A new model of plasma motion could explain the 11-year cycle behind sunspots and several other previously mysterious properties of the sun, researchers report.
The authors created a model based on their previous work with fusion energy research. The model shows that a thin layer beneath the sun’s surface is key to many of the features we see from Earth, like sunspots, magnetic reversals, and solar flow, and comparisons with observations of the sun back the model up.
“The observational data are key to confirming our picture of how the sun functions,” Jarboe says.
In the new model, a thin layer of magnetic flux and plasma, or free-floating electrons, moves at different speeds on different parts of the sun. The difference in speed between the flows creates twists of magnetism, known as magnetic helicity, that are similar to what happens in some fusion reactor concepts.

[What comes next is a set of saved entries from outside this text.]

Calculated properties

Calculations on NiRhZnSn (F-43m, no. 216) with r2SCAN yield an occupation n_5s per Sn atom of 1.4, a centroid of the occupied Sn 5s PDOS (E_F = 0) of -8.92 eV, an occupation n_5p per Sn atom of 3.1 and a centroid of the occupied Sn 5p PDOS (E_F = 0) of -4.48 eV.
With r²SCAN+U, we obtain for LiNpClF4 (C2/m) an occupation n_2p per F atom of 5.5 and an occupied F 2p band center relative to the valence band maximum of -3.65 eV.
Calculations on Y3Ni7Zn2 (R-3m) with r2SCAN yield an occupation n_4d per Y atom of 2.4, a centroid of the occupied Y 4d PDOS (E_F = 0) of -2.54 eV, an occupation n_3d per Ni atom of 8.9, a centroid of the occupied Ni 3d PDOS (E_F = 0) of -1.89 eV, an occupation n_3d per Zn atom of 9.9 and a centroid of the occupied Zn 3d PDOS (E_F = 0) of -7.53 eV.
Calculations on Pr2OSe2 (P21/c, no. 14) with r2SCAN yield an occupation n_5d per Pr atom of 1.6, an occupied Pr 5d band center relative to the valence band maximum of -2.59 eV, an occupation n_2p per O atom of 4.9, an occupied O 2p band center relative to the valence band maximum of -2.87 eV, an occupation n_4p per Se atom of 4.7 and an occupied Se 4p band center relative to the valence band maximum of -1.61 eV.
With r2SCAN, we obtain for La2CoZnN (P4/mmm, no. 123) an occupation n_3d per Zn atom of 9.9, a centroid of the occupied Zn 3d PDOS (E_F = 0) of -7.29 eV, an occupation n_2p per N atom of 4.1 and a centroid of the occupied N 2p PDOS (E_F = 0) of -4.13 eV.
With r2SCAN, we obtain for UCo4B (P6/mmm, no. 191) an occupation n_2p per B atom of 2.6 and a centroid of the occupied B 2p PDOS (E_F = 0) of -4.39 eV.
With r²SCAN+U, we obtain for Ca2CoPdO5 (Cmc21) an occupation n_3d per Co atom of 7.2, an occupied Co 3d band center relative to the valence band maximum of -2.84 eV, an occupation n_4d per Pd atom of 8.0, an occupied Pd 4d band center relative to the valence band maximum of -4.27 eV, an occupation n_2p per O atom of 5.1 and an occupied O 2p band center relative to the valence band maximum of -3.08 eV.
Calculations on Sc2TiIn3 (Cmmm) with r2SCAN yield an occupation n_5p per In atom of 2.5 and a centroid of the occupied In 5p PDOS (E_F = 0) of -2.75 eV.
Calculations on NiRhPdAl (F-43m) with r2SCAN yield an occupation n_3p per Al atom of 2.2 and a centroid of the occupied Al 3p PDOS (E_F = 0) of -3.98 eV.
With r²SCAN+rVV10, we obtain for C20H12F6O4 (P-1, no. 2) an occupation n_2p per C atom of 2.6, an occupied C 2p band center relative to the valence band maximum of -5.02 eV, an occupation n_1s per H atom of 0.7, an occupied H 1s band center relative to the valence band maximum of -5.55 eV, an occupation n_2p per O atom of 4.4 and an occupied O 2p band center relative to the valence band maximum of -3.96 eV.
Calculations on Ti3Ru4Ga (R-3m, no. 166) with r2SCAN yield an occupation n_4p per Ga atom of 2.3 and a centroid of the occupied Ga 4p PDOS (E_F = 0) of -3.41 eV.
Calculations on Ta3NbFe8 (R3m) with r2SCAN yield an occupation n_5d per Ta atom of 4.1, a centroid of the occupied Ta 5d PDOS (E_F = 0) of -2.56 eV, an occupation n_4d per Nb atom of 4.4, a centroid of the occupied Nb 4d PDOS (E_F = 0) of -2.35 eV, an occupation n_3d per Fe atom of 6.7 and a centroid of the occupied Fe 3d PDOS (E_F = 0) of -2.73 eV.
With r²SCAN+rVV10, we obtain for PbHoInBr6 (P-31c, no. 163) an occupation n_5p per In atom of 0.8, an occupation n_4p per Br atom of 5.4 and an occupied Br 4p band center relative to the valence band maximum of -2.40 eV.
Calculations on C9H12CuN4O4 (P-1, no. 2) with r²SCAN+rVV10 yield an occupation n_3d per Cu atom of 9.3, an occupied Cu 3d band center relative to the valence band maximum of -2.02 eV, an occupation n_2p per C atom of 2.6, an occupied C 2p band center relative to the valence band maximum of -5.24 eV, an occupation n_2p per O atom of 4.9 and an occupied O 2p band center relative to the valence band maximum of -3.53 eV.
With r2SCAN, we obtain for LaMnGe2 (Cmcm) an occupation n_4s per Ge atom of 1.4, a centroid of the occupied Ge 4s PDOS (E_F = 0) of -8.94 eV, an occupation n_4p per Ge atom of 3.0 and a centroid of the occupied Ge 4p PDOS (E_F = 0) of -3.11 eV.
With r2SCAN, we obtain for YAuGa5 (P4/mmm, no. 123) an occupation n_4p per Ga atom of 2.0 and a centroid of the occupied Ga 4p PDOS (E_F = 0) of -3.84 eV.
With r2SCAN, we obtain for CaPb (P4/mmm, no. 123) an occupation n_6s per Pb atom of 1.8, a centroid of the occupied Pb 6s PDOS (E_F = 0) of -8.53 eV, an occupation n_6p per Pb atom of 3.4 and a centroid of the occupied Pb 6p PDOS (E_F = 0) of -1.86 eV.
Calculations on Zr2Pt9Bi (P4/mmm, no. 123) with r2SCAN yield an occupation n_6p per Bi atom of 3.0 and a centroid of the occupied Bi 6p PDOS (E_F = 0) of -5.38 eV.
Calculations on ScGa5 (Cmmm, no. 65) with r2SCAN yield an occupation n_3d per Sc atom of 2.1, a centroid of the occupied Sc 3d PDOS (E_F = 0) of -2.21 eV, an occupation n_4s per Ga atom of 1.1, a centroid of the occupied Ga 4s PDOS (E_F = 0) of -5.96 eV, an occupation n_4p per Ga atom of 2.0 and a centroid of the occupied Ga 4p PDOS (E_F = 0) of -4.12 eV.
With r2SCAN, we obtain for Sc5HfGa6 (Immm, no. 71) an occupation n_3d per Sc atom of 1.9, a centroid of the occupied Sc 3d PDOS (E_F = 0) of -2.11 eV, an occupation n_5d per Hf atom of 3.2, a centroid of the occupied Hf 5d PDOS (E_F = 0) of -2.43 eV, an occupation n_4s per Ga atom of 1.2 and a centroid of the occupied Ga 4s PDOS (E_F = 0) of -6.95 eV.
With r²SCAN+rVV10, we obtain for C2H4ClF6OSb (P21/c) an occupation n_2p per F atom of 5.6 and an occupied F 2p band center relative to the valence band maximum of -1.91 eV.
Calculations on Rb3Mo2Br9 (P63/mmc) with r²SCAN+U+rVV10 yield an occupation n_4p per Rb atom of 6.0, an occupied Rb 4p band center relative to the valence band maximum of -9.67 eV, an occupation n_4d per Mo atom of 4.7, an occupied Mo 4d band center relative to the valence band maximum of -2.59 eV, an occupation n_4p per Br atom of 5.5 and an occupied Br 4p band center relative to the valence band maximum of -1.87 eV.
With r2SCAN, we obtain for ScRu2Ga (P4/mmm, no. 123) an occupation n_3d per Sc atom of 1.8, a centroid of the occupied Sc 3d PDOS (E_F = 0) of -2.26 eV, an occupation n_4d per Ru atom of 7.5, a centroid of the occupied Ru 4d PDOS (E_F = 0) of -1.90 eV, an occupation n_4s per Ga atom of 1.0 and a centroid of the occupied Ga 4s PDOS (E_F = 0) of -7.06 eV.
Calculations on MgNi2Bi4 (Cmcm, no. 63) with r²SCAN+rVV10 yield an occupation n_3d per Ni atom of 9.0, a centroid of the occupied Ni 3d PDOS (E_F = 0) of -2.10 eV, an occupation n_6s per Bi atom of 1.9, a centroid of the occupied Bi 6s PDOS (E_F = 0) of -11.07 eV, an occupation n_6p per Bi atom of 3.4 and a centroid of the occupied Bi 6p PDOS (E_F = 0) of -3.11 eV.
With r²SCAN+rVV10, we obtain for InAsTe3 (P21/m, no. 11) an occupation n_4p per As atom of 3.0, a centroid of the occupied As 4p PDOS (E_F = 0) of -3.90 eV, an occupation n_5s per Te atom of 1.8, a centroid of the occupied Te 5s PDOS (E_F = 0) of -10.77 eV, an occupation n_5p per Te atom of 4.2 and a centroid of the occupied Te 5p PDOS (E_F = 0) of -2.35 eV.
Calculations on La2MnScS5 (Cmc21, no. 36) with r2SCAN yield an occupation n_5d per La atom of 1.8, an occupation n_4f per La atom of 0.2, a centroid of the occupied La 4f PDOS (E_F = 0) of -3.32 eV, an occupation n_3d per Mn atom of 5.4, a centroid of the occupied Mn 3d PDOS (E_F = 0) of -4.11 eV and an occupation n_3d per Sc atom of 1.7.
Calculations on Rb2K4AuO (P1, no. 1) with r2SCAN yield an occupation n_4p per Rb atom of 6.0, a centroid of the occupied Rb 4p PDOS (E_F = 0) of -13.10 eV, an occupation n_3p per K atom of 5.9, a centroid of the occupied K 3p PDOS (E_F = 0) of -15.72 eV, an occupation n_5d per Au atom of 9.9 and a centroid of the occupied Au 5d PDOS (E_F = 0) of -4.05 eV.
Calculations on CeV2O5 (Cmcm, no. 63) with r²SCAN+U yield an occupation n_2p per O atom of 4.9 and an occupied O 2p band center relative to the valence band maximum of -4.72 eV.
With r²SCAN+rVV10, we obtain for La2YScSb4 (P2/m, no. 10) an occupation n_5s per Sb atom of 1.5, a centroid of the occupied Sb 5s PDOS (E_F = 0) of -8.80 eV, an occupation n_5p per Sb atom of 3.8 and a centroid of the occupied Sb 5p PDOS (E_F = 0) of -1.99 eV.
Calculations on CsK2Yb(PO4)2 (P-3m1, no. 164) with r2SCAN yield an occupation n_5p per Cs atom of 5.9, an occupied Cs 5p band center relative to the valence band maximum of -6.40 eV, an occupation n_3p per K atom of 6.0, an occupied K 3p band center relative to the valence band maximum of -11.93 eV, an occupation n_5d per Yb atom of 1.3 and an occupied Yb 5d band center relative to the valence band maximum of -3.89 eV.
With r2SCAN, we obtain for Co4PtGa5 (P4/mmm, no. 123) an occupation n_4p per Ga atom of 2.3 and a centroid of the occupied Ga 4p PDOS (E_F = 0) of -4.81 eV.
Calculations on YNi2In2 (P4/nmm, no. 129) with r2SCAN yield an occupation n_5p per In atom of 2.4 and a centroid of the occupied In 5p PDOS (E_F = 0) of -2.76 eV.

“Every 11 years, the sun grows this layer until it’s too big to be stable, and then it sloughs off,” Jarboe says. Its departure exposes the lower layer of plasma moving in the opposite direction with a flipped magnetic field.
When the circuits in both hemispheres are moving at the same speed, more sunspots appear. When the circuits are different speeds, there is less sunspot activity. That mismatch, Jarboe says, may have happened during the decades of little sunspot activity known as the “Maunder Minimum.”
“If the two hemispheres rotate at different speeds, then the sunspots near the equator won’t match up, and the whole thing will die,” Jarboe says.